Neil Cooper

Today’s announcement that David Greig will be staying on as artistic director of the Royal Lyceum Theatre in Edinburgh has made for a bright start to the theatrical year. This is even before Isobel McArthur’s audacious reimagining of Jane Austen in Pride and Prejudice* (*sort of) opens later this month. In his first interview since signing a new contract following four successful years, the visionary playwright and director has plenty of other news to share.

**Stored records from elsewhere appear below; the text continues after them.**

DFT results

Task: estimate the DFT-r2SCAN result for Heusler Pd2MnAl.
Answer: formation energy from the elements -0.72 eV per atom

Task: estimate the r²SCAN+U result for BaSr2Y2Cu2PtO10 (Cm).
Answer: formation energy from the elements -2.50 eV per atom

Q: What does DFT-r2SCAN give for orthorhombic Mg2CdZnO4 (Pmn21)?
A: The formation energy from the elements is -2.13 eV per atom.

Q: What does r²SCAN+rVV10 give for orthorhombic La3As2O (Pnma)?
A: The formation energy from the elements is -2.23 eV per atom.

Task: estimate the r²SCAN+D4 result for Cd2O(OH)2 (P-3m1).
Answer: formation energy from the elements -1.19 eV per atom

Task: estimate the DFT-r2SCAN result for orthorhombic ZnAl2GeN4 (Pmn21).
Answer: formation energy from the elements -0.98 eV per atom

Task: estimate the DFT-r2SCAN result for L12 Mn3Sb.
Answer: formation energy from the elements -0.08 eV per atom

Task: estimate the DFT-HSE06 result for ZnInAsTe (Pmn21).
Answer: formation energy from the elements -0.47 eV per atom

Task: estimate the DFT-r2SCAN result for hexagonal Ba3CoN3 (P63/m).
Answer: formation energy from the elements -0.62 eV per atom

Task: estimate the DFT-r2SCAN result for hexagonal NaCaBi (P-62m).
Answer: formation energy from the elements -0.84 eV per atom

Q: What does DFT-r2SCAN give for AsCl2F (Pnma)?
A: The formation energy from the elements is -1.30 eV per atom.

As measured, PbCO3 (Pnma) has a formation enthalpy of -699.1 kJ/mol (orthorhombic, 298 K).
Task: estimate the DFT-HSE06 result for cerussite (lead(II) carbonate).
Answer: formation energy from the elements -1.40 eV per atom

Q: What does r²SCANh give for monoclinic RbAgHfTe3 (P21/m)?
A: The formation energy from the elements is -0.97 eV per atom.

Q: What does DFT-r2SCAN give for tetragonal Mn2Fe3Pb (I41/amd)?
A: The formation energy from the elements is 0.26 eV per atom.

Q: What does rev-vdW-DF2 give for rhombohedral Cs2AgZn2 (R-3m)?
A: The formation energy from the elements is -0.01 eV per atom.

Task: estimate the DFT-r2SCAN result for orthorhombic calcium metastannate.
Answer: formation energy from the elements -2.50 eV per atom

This includes the appointment of Zinnie Harris as a new associate director for the theatre, which will see the writer and director of her extraordinary John Webster adaptation, The Duchess [of Malfi] join fellow associate Wils Wilson on the artistic team alongside Greig. As well as this, with support from Creative Scotland, the Lyceum will host a fellowship for a writer in residence with the Lyceum Youth Theatre for seven months, with the focus on work for children and young people.

Running alongside this, L20 is a radical new artists’ attachment scheme designed to support the development of theatre artists from a breadth of experience, backgrounds and disciplines. With applications opening in March, the initiative will prioritise those from under-represented backgrounds, and in the pilot year will focus on artists from Edinburgh. As if this wasn’t enough to see in the new year, the Lyceum’s festive show, An Edinburgh Christmas Carol, has just broken a new record.

“It’s the biggest selling Christmas show the Lyceum has ever had,” Greig says of Tony Cownie’s local reimagining of Charles Dickens’ classic, with more than 35,000 people seeing the show. “I can’t tell you how much of the Christmas spirit that fills you up with. It just totally sets you up for the next year. It was a really good show, it was an Edinburgh show, it was a Lyceum company show, and it made people happy, and all of that made me proud.”

The success of An Edinburgh Christmas Carol is the latest big-hitter in Greig’s tenure, and comes at a time when the Lyceum has managed to expand its range and geographical reach despite its public funding remaining at a standstill. In the last year alone, his musical adaptation of Bill Forsyth’s classic feel-good film, Local Hero, similarly broke box office records, and will shortly open at the Old Vic in London.

Two other adaptations by Greig have fared similarly well. Greig’s version of Polish writer Stanislaw Lem’s science fiction novel, Solaris, co-produced with Melbourne’s Malthouse Theatre, transferred to the Lyric, Hammersmith, while his version of Joe Simpson’s memoir, Touching the Void, had a sell-out run and went to the West End. Pride and Prejudice* (*sort of), meanwhile, presented in co-production with the Tron Theatre, Glasgow and the Blood of the Young company, has already toured main stages across the UK following its initial Glasgow run in 2018. As a template for the Lyceum’s long-term future, this is a pretty solid base to start from.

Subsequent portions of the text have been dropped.